HOUSE TO VOTE ON U.N. REFORM ACT OF 2005

WASH TIMES:
A House committee yesterday voted to slash U.S. dues payments to the United Nations by half if the world body fails to enact sweeping reforms to its budget, human rights arm and peacekeeping missions. ... The United States pays about 22 percent of the annual $2 billion general U.N. budget, a figure that does not include major peacekeeping, education and development programs. ... The bill would also require the president to veto any new or expanded U.N. peacekeeping mission until U.N. troops are trained in an extensive new code of conduct. "We've waited and waited and waited," said Rep. Jeff Flake, Arizona Republican. "The U.N. is fully capable of reforming itself, and they just haven't done it.
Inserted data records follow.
DFT results

## ZnBeSiO4 (R3)
DFT-HSE06 results
computed band gap: 6.10 eV

## Mn4B (Pm-3m)
DFT-r2SCAN results
shear modulus: 78 GPa
Young's modulus: 183 GPa

## TaRhZn (P4/mmm)
DFT-r2SCAN results
computed band gap: 0.00 eV

## Mn2Ni2SiAs (Pmc21)
DFT-r2SCAN results
density: 7.08 g/cm³
energy above competing phases: 41 meV/atom
cohesive energy: 4.34 eV/atom
states at Fermi level: 0.25 per eV per atom

## Bi3NbO5 (I4mm)
r²SCAN+rVV10 results
volume: 18.0 Å³/atom

## AuInTe2 (I-42d)
r²SCAN+rVV10 results
shear modulus: 15 GPa
Young's modulus: 42 GPa

## (110) Na3HgBiO surface (Cmcm)
DFT-r2SCAN results
surface energy: 0.33 J/m2

## Fe2O3 (P63/mmc)
r²SCAN+U results
computed least direct gap: 1.89 eV
experiment: Fe2O3 (corundum, R-3c): smallest direct gap 2.58 eV (photoelectrochemical spectral response)

## CrRu4Ga3 (I4/mmm)
DFT-r2SCAN results
largest atomic moment: 2.49 μB
magnetisation: 0.15 T
size of the spin polarisation at Fermi level: 49 %
lead of parallel spins over the best other order: 9 meV per magnetic atom

## pentatitanium trisilicide (I4/mcm)
DFT-r2SCAN results
shear modulus: 81.7 GPa
Young's modulus: 207 GPa
experiment: Ti5Si3 (P63/mcm): shear modulus 96 GPa (single crystal, Hill average of elastic constants measured by resonance), Young's modulus 235 GPa (polycrystal, nanoindentation at 50 mN)

## BaCo8RuSi4 (I4/mcm)
DFT-r2SCAN results
energy of formation: -0.17 eV/atom

## KGd2Cl4 (C2/m)
DFT-r2SCAN results
largest atomic moment: 7.19 μB
magnetisation: 0.00 T
lead of parallel spins over the best other order: -66 meV per magnetic atom

## LiFeSe2 (P3m1), (11-22) surface
DFT-r2SCAN results
remark: perhaps lowered by a distortion
surface energy: 0.27 J/m2

## Ba3Ni2O5 (P4/mmm)
r²SCAN+U results
volume: 18.8 Å³/atom

## barium tellurite (P2_1/m)
DFT-HSE06 results
energy of formation: -1.95 eV/atom

## Hf3MnRuAlO (F-43m), (100) surface
DFT-r2SCAN results
surface energy: 2.25 J/m2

We have to conclude that up at the U.N., they just don't get it."
HERITAGE FOUNDATION:
Rep. Henry Hyde (R-IL), chairman of the House Committee on International Relations, has put forward the U.N. Reform Act of 2005, which he says will help create a “more focused and accountable” United Nations. The U.N. Reform Act is very comprehensive. It requires broad, important reforms of many parts of the United Nations system and backs these reforms with financial withholding of 50 percent of the U.S. assessed contribution to the United Nations regular budget until the Secretary of State certifies that at least 32 of 39 reforms have been adopted. This is a very powerful inducement for the organization to reform in specific, measurable ways. ... The bill also calls on the U.N. to shift 18 programs from the assessed budget to voluntary funding. Other parts of the U.N. system already operate in this manner: UNICEF, the U.N. World Food Program, and the U.N. Development Program operate without funding from countries’ assessed dues. In addition to lowering member countries’ assessed dues and providing countries with more control over their relationship with the U.N., moving programs to voluntary funding would make them more accountable to the countries that choose to fund them. Under Hyde’s proposal, the United States would redirect a portion of the assessed contributions to these 18 programs to voluntary contributions in support of internal oversight, human rights, and humanitarian assistance.
THE ASTUTE BLOGGER called for this in December of '04. Let's hope it passes the House and then succeeds in the Senate and gets signed into law by W. AND... that the UN cleans up its act. Then again, if they don't: SCREW'EM!